Three African presidents arrive Monday in Harare to help find a solution to the deep political and economic crisis in Zimbabwe. The African leaders are to meet with Zimbabwe President Robert Mugabe and leaders of the opposition Movement for Democratic Change.
There is a sense of euphoria among some of President Robert Mugabe's opponents on the streets. Many ordinary citizens believe the 79-year-old leader, who has been in power since independence from Britain in 1980, is on his way out.
They say the economy is in such a poor state that Mr. Mugabe has to give way and step down from office.
But the other view is that Mr. Mugabe has no intention of retiring before he is ready - and that moment has not come.
Political analysts and some of Mr. Mugabe's former associates say the president will use the meeting with his African colleagues - Presidents Thabo Mbeki of South Africa, Olusegun Obasanjo of Nigeria and Bakili Muluzi of Malawi - to buy time.
They say Mr. Mugabe has to find a successor within the ruling Zanu-PF to unify the party. They also say that, at the meeting with the three presidents, Mr. Mugabe will want to repair his image, and will probably agree to amend some of the harsher aspects of his government's security and media laws.
The opposition Movement for Democratic Change has no high expectations of the visit. Spokesman Paul Themba Nyathi said the meetings will be no more than exploratory.
He said the opposition has to continue with high-profile mass action to pressure Mr. Mugabe to facilitate a transitional authority, leading to fresh elections. The opposition says it hopes this will be sooner rather than later.

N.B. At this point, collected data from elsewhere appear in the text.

Fd-3m ZnAl2S4(111) on R-3m CdCl2(0001)
functional: ML-r2SCAN+rVV10 with HSE06 band edges
ΔEv (ZnAl2S4 relative to CdCl2): 3.6 eV

orthorhombic Bi2TeO6(010)/cubic BaSnO3(110) heterojunction, coincidence cell 2
functional: ML-r2SCAN+rVV10 with HSE06 band edges
ΔEv (Bi2TeO6 relative to BaSnO3): 0.3 eV

cubic RbCl(100)/rhombohedral MgTiO3(0001) heterojunction
functional: ML-r2SCAN+rVV10 with HSE06 band edges
ΔEv (RbCl relative to MgTiO3): -0.3 eV

cubic Cu3VS4(110)/orthorhombic InGaN2(010) [wurtzite (10-10)] heterojunction
functional: ML-r2SCAN+rVV10 with HSE06 band edges
ΔEv (Cu3VS4 relative to InGaN2): 0.3 eV

Fm-3m Na2Se(111) on Fm-3m HfO2(111), fit 2
functional: ML-r2SCAN+rVV10 with HSE06 band edges
ΔEv (Na2Se relative to HfO2): 2.8 eV

orthorhombic SnS(100)/tetragonal Cu2CdSiTe4(001) heterojunction
functional: ML-r2SCAN+rVV10 with HSE06 band edges
ΔEv (SnS relative to Cu2CdSiTe4): -0.3 eV

rhombohedral NaTlO2(10-14)/tetragonal SnO2(100) heterojunction
functional: ML-r2SCAN+rVV10 with HSE06 band edges
ΔEv (NaTlO2 relative to SnO2): 1.0 eV

tetragonal XeIF7(110)/orthorhombic Ba2ZnBi2(011) heterojunction
functional: ML-r2SCAN+rVV10 with HSE06 band edges
ΔEv (XeIF7 relative to Ba2ZnBi2): -3.4 eV

SiO2(101) (P4_32_12)/orthorhombic BiVO4(001) heterojunction
functional: ML-r2SCAN+rVV10 with HSE06 band edges
ΔEv (SiO2 relative to BiVO4): -0.9 eV

orthorhombic Ba2PdF6(100)/perovskite YScO3(110) heterojunction
functional: ML-r2SCAN+rVV10 with HSE06 band edges
ΔEv (Ba2PdF6 relative to YScO3): -0.9 eV

Pm-3m CsCl(100) on I4/mcm Ba3TiS5(001)
functional: ML-r2SCAN+rVV10 with HSE06 band edges
ΔEv (CsCl relative to Ba3TiS5): -3.2 eV

monoclinic Mg3P2O8(011)/cubic BaSnO3(100) heterojunction, coincidence cell 3
functional: ML-r2SCAN+rVV10 with HSE06 band edges
ΔEv (Mg3P2O8 relative to BaSnO3): -1.1 eV

rhombohedral MgAl2Se4(0001)/L-Mg2NF(001) heterojunction
functional: ML-r2SCAN+rVV10 with HSE06 band edges
ΔEv (MgAl2Se4 relative to Mg2NF): -0.6 eV

chalcopyrite CuAlTe2(001)/trigonal MgAl2C2(10-11) heterojunction
functional: ML-r2SCAN+rVV10 with HSE06 band edges
ΔEv (CuAlTe2 relative to MgAl2C2): -0.7 eV

pyrochlore La2Zr2O7(110)/monoclinic BiVO4(010) heterojunction
functional: ML-r2SCAN+rVV10 with HSE06 band edges
ΔEv (La2Zr2O7 relative to BiVO4): 0.0 eV

trigonal CaSb2O6(11-20)/cubic ZnS(110) heterojunction
functional: ML-r2SCAN+rVV10 with HSE06 band edges
ΔEv (CaSb2O6 relative to ZnS): -2.4 eV

P63/mmc MoTe2(0001) on P63/mmc Al5C3N(0001)
functional: ML-r2SCAN+rVV10 with HSE06 band edges
ΔEv (MoTe2 relative to Al5C3N): -0.1 eV

orthorhombic BaMgF4(010)/orthorhombic LaScO3(100) heterojunction
functional: ML-r2SCAN+rVV10 with HSE06 band edges
ΔEv (BaMgF4 relative to LaScO3): -3.4 eV

P4/nmm SnO(001) on P4/nmm BaHfN2(001)
functional: ML-r2SCAN+rVV10 with HSE06 band edges
ΔEv (SnO relative to BaHfN2): -0.1 eV

cubic BaO(100)/hexagonal InGaO3(0001) heterojunction
functional: ML-r2SCAN+rVV10 with HSE06 band edges
ΔEv (BaO relative to InGaO3): 3.2 eV

cubic AlP(110)/wolframite InNbO4(110) heterojunction
functional: ML-r2SCAN+rVV10 with HSE06 band edges
ΔEv (AlP relative to InNbO4): 2.7 eV

cubic GaP(110)/fluorite-type UN2(110) heterojunction
functional: ML-r2SCAN+rVV10 with HSE06 band edges
ΔEv (GaP relative to UN2): 0.7 eV

cubic SrS(100)/rhombohedral LiRhO2(10-14) heterojunction
functional: ML-r2SCAN+rVV10 with HSE06 band edges
ΔEv (SrS relative to LiRhO2): -0.4 eV

tetragonal KGa3(112)/cubic Ge(100) heterojunction, coincidence cell 3
functional: ML-r2SCAN+rVV10 with HSE06 band edges
ΔEv (KGa3 relative to Ge): -0.1 eV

In the past two months, the opposition and trade unionists have organized national strikes, which virtually shut down commerce and industry. Several diplomats believe these strikes persuaded the three African presidents that they can no longer ignore the opposition.

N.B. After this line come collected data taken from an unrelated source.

ML estimates for known or invented materials.

Q: What does ML-DFT (r2SCAN) give for hexagonal Hf2ScP2 in P63/mmc, No. 194?
A: The least unscreened plasma energy over polarisations is 2.37 eV.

Output of a DFT surrogate (not simulated directly):

When amorphous silicon strontium oxide (Si$_{0.62}$Sr$_{0.38}$O$_{1.62}$) is calculated with an ML model of a learned potential, the ρ is 3.21 g/cm³. When Pt$_{3}$Sn (111)/B-terminated YB$_{2}$ (0001) is calculated with ML-r²SCAN+rVV10 (remark: this method failed a lab check), the work of separation is 3.82 J m-2. We ran ML-r²SCAN on a neutral Sc vacancy in TaVSc [Cmcm] (Sc-rich) and found that its ΔE$_{f}$ is 2.71 eV. When FrSrMn2ZnF9 [Pm] is calculated with ML-r²SCAN+U, the hole effective mass is 14.3 m0. When the Mo (100)–1L WSSe (Se side down) interface is calculated with ML-r²SCAN+rVV10 with HSE06 band edges (remark: this method failed a lab check), the barrier height Φ$_{Bn}$ is 0.78 eV. When La$_{7}$Zn$_{9}$In$_{6}$Sn$_{2}$ [R$\bar{3}$m, #166] is calculated with ML-r²SCAN, the shear modulus of elasticity is 37.6 GPa. When the cubic GaN (110)/cubic PbTe (100) interface is calculated with ML-r²SCAN+rVV10 (remark: this method failed a lab check), the work of separation is 0.79 J m-2. We ran ML-HSE06 + spin-orbit coupling on Ge/In0.5Al0.5As0.5625P0.4375 on GaAs(001) (remark: this method failed a lab check) and found that its conduction-band edge of In$_{0.5}$Al$_{0.5}$As$_{0.5625}$P$_{0.4375}$ above that of Ge is 0.21 eV.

| Crystal | Functional | Electron Schottky barrier [eV] |
|---|---|---|
| ThO2 (111) covered by Ga (010) | ML-r2SCAN+rVV10 with HSE06 band edges | 2.48 |
| SrF2 (111) covered by Cu (111) | ML-r2SCAN+rVV10 with HSE06 band edges | 3.70 |
| Re(0001) on Li2CO3(001) (zabuyelite structure) | ML-r2SCAN+rVV10 with HSE06 band edges | 3.92 |
| SnO (001) covered by Mg (0001) | ML-r2SCAN+rVV10 with HSE06 band edges | -0.36 |
| BaSO4 (001) covered by Pd (111) | ML-r2SCAN+rVV10 with HSE06 band edges | 4.71 |
| ZnF2 (110) covered by TiAl (101) | ML-r2SCAN+rVV10 with HSE06 band edges | 1.19 |
| baddeleyite-type ZrO2 (111) covered by AgMg (110) | ML-r2SCAN+rVV10 with HSE06 band edges | 0.86 |
| Ta2O5 (110) covered by Co (0001) | ML-r2SCAN+rVV10 with HSE06 band edges | 1.75 |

Estimates, from a fitted model

compound | ML-estimated forbidden gap [electron-volts]
Sr3AsN is 1.21
Na3GeH3O5 [P2_1/c, #14] is 5.02
Li2Se0.2O0.8 is 4.97
BaAs3 is 0.81
RbReS4 is 1.88
LaHCl2 is 6.04
AgHoSnS4 is 1.59
BaV2Nb2O11 is 2.09
In0.93Ga1.07CuS3.5 is 1.96
Mn6Zn5Fe2O20 is 1.53
KZnAsS3 is 2.55
Cs1.8Rb0.2WCl6 is 1.77
KO0.95F0.05 is 3.47
BaCdSiS4 is 3.74
Ba0.99Y0.01GeO3 [P4mm, #99] is 4.46
AsPbS3 is 1.86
Within ML-DFT-r2SCAN, BaLaPd2P2 (R-3) is found to have an unscreened intraband plasma energy of 3.21 eV.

Compound, Symmetry, Case, Functional, Remark, Result
Sn₇GeO₁₆, "Immm, no. 71", interstitial hydrogen atom (Hᵢ), "an ML model of the study of a defect (r2SCAN, against HSE06's band edges)", further charges may be stable, "defect's formation energy in mid-gap, under the growth that favours it -0.55 eV"
β-Al₀.₂₅Ga₁.₇₅O₃/β-Ga₂O₃ (substrate: β-AlScO₃(001)), -, -, an ML model of a dielectric-dependent hybrid with spin–orbit coupling, this method failed a lab check, electron barrier from the first layer into the second -0.24 eV
PuSn, "Fm3̄m, no. 225", -, ML-r2SCAN+rVV10, -, plasma frequency 2.45 eV
BaB₃C₂N, "C2, no. 5", lanthanum-for-barium substitution (LaBa), "an ML model of the study of a defect (r2SCAN, against HSE06's band edges, with one trapped carrier's self-interaction removed)", further charges may be stable, "defect's formation energy in mid-gap, under the growth that favours it -0.40 eV"
cubic CuBr(100)/cubic Si(100) interface, -, -, ML-r2SCAN+rVV10, this method failed a lab check, work of separation 1.37 J/m²
amorphous Ca-Hf-P-O (cation ratio Ca:Hf:P = 50:41:9), -, -, ML-r²SCAN, a learned potential made the glass, static dielectric constant 14.2
YZr₂₉Al₇Si₇B₄, "P4mm, no. 99", -, ML-r²SCAN, -, plasma frequency 2.24 eV
InSb, F-43m, C on Sb's site, ML-HSE06, further charges may be stable, transition level above valence band (0/-1) 0.02 eV
AgMg₂BiS₄, "Cm, no. 8", T = 300 K, ML-r²SCAN, -, isotopically pure lattice thermal conductivity 1.25 W/(m K)
Mn₆Pt₁₆As₇, "Fm3̄m, no. 225", (111) face, an ML model of the study of adsorption in HSE06+D4 (starting from r2SCAN's structures), -, adsorption energy of OH by HSE06+D4 -0.25 eV
C₉H₉N₃O₆, "P1̄, no. 2", -, ML-HSE06, -, electronic permittivity 2.77
rhombohedral MgPdF₆(011̄2) contacted by cubic Laves phase LuIr₂(100), -, -, ML-r2SCAN+rVV10 with HSE06 band edges, this method failed a lab check, electron barrier 0.84 eV
ZrPt₃/AlGaN₂(0001̄) interface, -, -, ML-r2SCAN with HSE06 band edges, this method failed a lab check, electron barrier 2.33 eV
LaNi₄Pt₄S₂, "C2/m, no. 12", (310) face, "ML-BEEF-vdW, on RPBE's structures", -, adsorption energy of N by BEEF-vdW 0.02 eV
two-layer WGeSe, -, -, ML-r2SCAN+rVV10, this method failed a lab check, work of separation 0.385 J/m²
trigonal HfS₂(0001) contacted by Fe2P-type Pd₂Si(101̄0), -, -, ML-r2SCAN+rVV10 with HSE06 band edges, this method failed a lab check, electron barrier 0.24 eV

Sr2Ru2O7 (space group C2); ML-r²SCAN; ΔH_f -1.93 eV per atom
AgZn2ScSe4 (space group I-42m), neutral Sc monovacancy, Sc-rich; ML-r²SCAN; E_form 6.43 eV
ML-r²SCAN with HSE06 band edges predicts that Ni on Sr's site in SrSeO3 (P21/m) (in the growth that favours it most) (remark: further charges may be stable) has a midgap formation energy of 1.5 eV. ML-r²SCAN+rVV10 with HSE06 band edges predicts that Sb substituting for Te (Sb_Te) in orthorhombic KNaTe3Zr (Cmme) (in the growth that favours it most) (remark: further charges may be stable) has a midgap formation energy of 1.0 eV. ML-r²SCAN+rVV10 with HSE06 band edges predicts that interstitial Co in Cs5Nb2S4Cl9 (Immm) (in the growth that favours it most) (remark: further charges may be stable) has a midgap formation energy of 2.2 eV. ML-r²SCAN+rVV10 with HSE06 band edges predicts that an Au-on-Zn antisite (Au_Zn) in triclinic Au2GeS4Zn (P-1) (in the growth that favours it most) (remark: further charges may be stable) has a midgap formation energy of 0.5 eV. ML-r²SCAN with HSE06 band edges gives F substituting for O (F_O) in rhombohedral B2BiO6Sc (R-3) (in the growth that favours it most) (remark: further charges may be stable) a midgap formation energy of 1.0 eV. ML-r²SCAN with HSE06 band edges predicts that Cl on O's site in Ca11Al14O32 (C2) (in the growth that favours it most) (remark: further charges may be stable) has a midgap formation energy of -0.3 eV. ML-r²SCAN+rVV10 with HSE06 band edges gives Sb substituting for Te (Sb_Te) in tetragonal AgTe2Y (P-421m) (in the growth that favours it most) (remark: further charges may be stable) a midgap formation energy of 1.0 eV. ML-r²SCAN+rVV10 with HSE06 band edges gives Li substituting for Hg (Li_Hg) in cubic Cd3HgTe4 (P-43m) (in the growth that favours it most) (remark: further charges may be stable) a midgap formation energy of 0.2 eV.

Independent political analyst Wilfred Mhanda, who leads a group of former war veterans who oppose Mr. Mugabe's policies, says the president's retirement at this stage is out of the question.
He said Mr. Mugabe would step down only if he believed his Zanu-PF had a chance of winning an election.
He said that Mr. Mugabe would attempt to repair his government's image to be able to borrow foreign money to buy fuel and help the economy begin to recover.
Others on the edges of the ruling party agree, not always for the same reasons, that Mr. Mugabe is not yet ready to go.